→ The task:
Begin with the line that has "SevenNet-l3i5 (machine-learned potential)". Give it and every line after it again, exactly, through the end of the entries below.
* * * *
Simulation summary

PET-OMat-S (machine-learned potential) gives tetragonal Al2Co4NbTi (No. 115) ((001) plane strained biaxially by +1%) a volume per atom of 13 Å³ per atom.

DFT-PBE gives monoclinic H2InKS2 (No. 6) a calculated bandgap of 0.0 eV.

DFT-PBEsol predicts that Cd4SSe2Te (P3m1) has a bulk modulus of 50 GPa.

PET-MAD-S 1.6 (machine-learned potential) gives orthorhombic CdO3Zn2 (No. 44) ((001) plane strained biaxially by +1.5%) a volume per atom of 13 Å³ per atom.

DFT-PBEsol predicts that trigonal AgAuPdSn (No. 156) has a theoretical density of 10.85 g cm⁻³, an average distance from each atom to its closest neighbor of 2.707 Å, a lattice parameter along the a axis of 4.130 Å, a lattice constant c of 5.491 Å and a ⟨dNN⟩ (Ag site, 8-fold coordination) of 2.771 Å.

DFT-r2SCAN predicts that orthorhombic Al6NbTi2 (No. 21) has a volume per atom of 17 Å³ per atom.

HSE03 gives CoNiTi2O6 (R3) (+3.6% uniaxial strain along [0001]) (remark: not the ground state) a largest local spin magnetic moment μ_spin of 2.595 μB.

PET-OMAD-S (machine-learned potential) gives Cd3B2Ge3C2 (P-6m2) a formation energy from the elements of 0.9 eV/atom.

DFT-PBEsol predicts that orthorhombic ordered CdSe0.8Te0.2 (No. 44) (remark: doubtful: the gap is so narrow that the bands may be inverted) has an electron band mass of 0.04 mₑ.

HSE06@PBE gives orthorhombic ordered Al0.5Ga0.5P0.5As0.5 (No. 26) (1.5 GPa) a calculated Eg^dir of 2.040 eV.

DFT-r2SCAN predicts that cubic Ga2LiNi (No. 225) has a calculated bandgap of 0.0 eV.

PET-OMat-S (machine-learned potential) gives orthorhombic Li12Mn4O11S (No. 38) ((010) plane strained biaxially by +3%) (remark: not the ground state) a volume per atom of 12 Å³ per atom.

SevenNet-l3i5 (machine-learned potential) predicts that rhombohedral Cl3Li2 (No. 167) (remark: doubtful: it relaxed to a cell whose proportions differ from the given one's by over 8%) has a volume per atom of 20 Å³ per atom.

PET-MAD-S 1.6 (machine-learned potential) gives cubic O6SnSr2Ti (No. 225) ((001) plane strained biaxially by +2%) an E(ε) − E(0) of 10.68 meV/atom and an average in-plane stress (tensile positive) of 6.518 GPa.

DFT-PBE gives CdTe (remark: without LO-TO splitting) a highest phonon wavenumber at q = 0 (without LO–TO splitting) of 132 cm⁻¹. Measurements on it find a highest zone-centre phonon of 141 cm⁻¹ (Raman scattering).

r2SCAN+D3(BJ) gives monoclinic Mo3S5TaTe3 (No. 6) (under uniaxial strain of +1.6% in the [100] direction) a lattice parameter along the a axis of 5.874 Å, a b-axis length of 3.229 Å, a lattice constant c of 13.32 Å, a theoretical density of 6.651 g cm⁻³, an average distance from each atom to its closest neighbor of 2.497 Å and a shortest bond length from S to its first coordination sphere of 2.387 Å.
* * * *
→ Completed task:
SevenNet-l3i5 (machine-learned potential) predicts that rhombohedral Cl3Li2 (No. 167) (remark: doubtful: it relaxed to a cell whose proportions differ from the given one's by over 8%) has a volume per atom of 20 Å³ per atom.

PET-MAD-S 1.6 (machine-learned potential) gives cubic O6SnSr2Ti (No. 225) ((001) plane strained biaxially by +2%) an E(ε) − E(0) of 10.68 meV/atom and an average in-plane stress (tensile positive) of 6.518 GPa.

DFT-PBE gives CdTe (remark: without LO-TO splitting) a highest phonon wavenumber at q = 0 (without LO–TO splitting) of 132 cm⁻¹. Measurements on it find a highest zone-centre phonon of 141 cm⁻¹ (Raman scattering).

r2SCAN+D3(BJ) gives monoclinic Mo3S5TaTe3 (No. 6) (under uniaxial strain of +1.6% in the [100] direction) a lattice parameter along the a axis of 5.874 Å, a b-axis length of 3.229 Å, a lattice constant c of 13.32 Å, a theoretical density of 6.651 g cm⁻³, an average distance from each atom to its closest neighbor of 2.497 Å and a shortest bond length from S to its first coordination sphere of 2.387 Å.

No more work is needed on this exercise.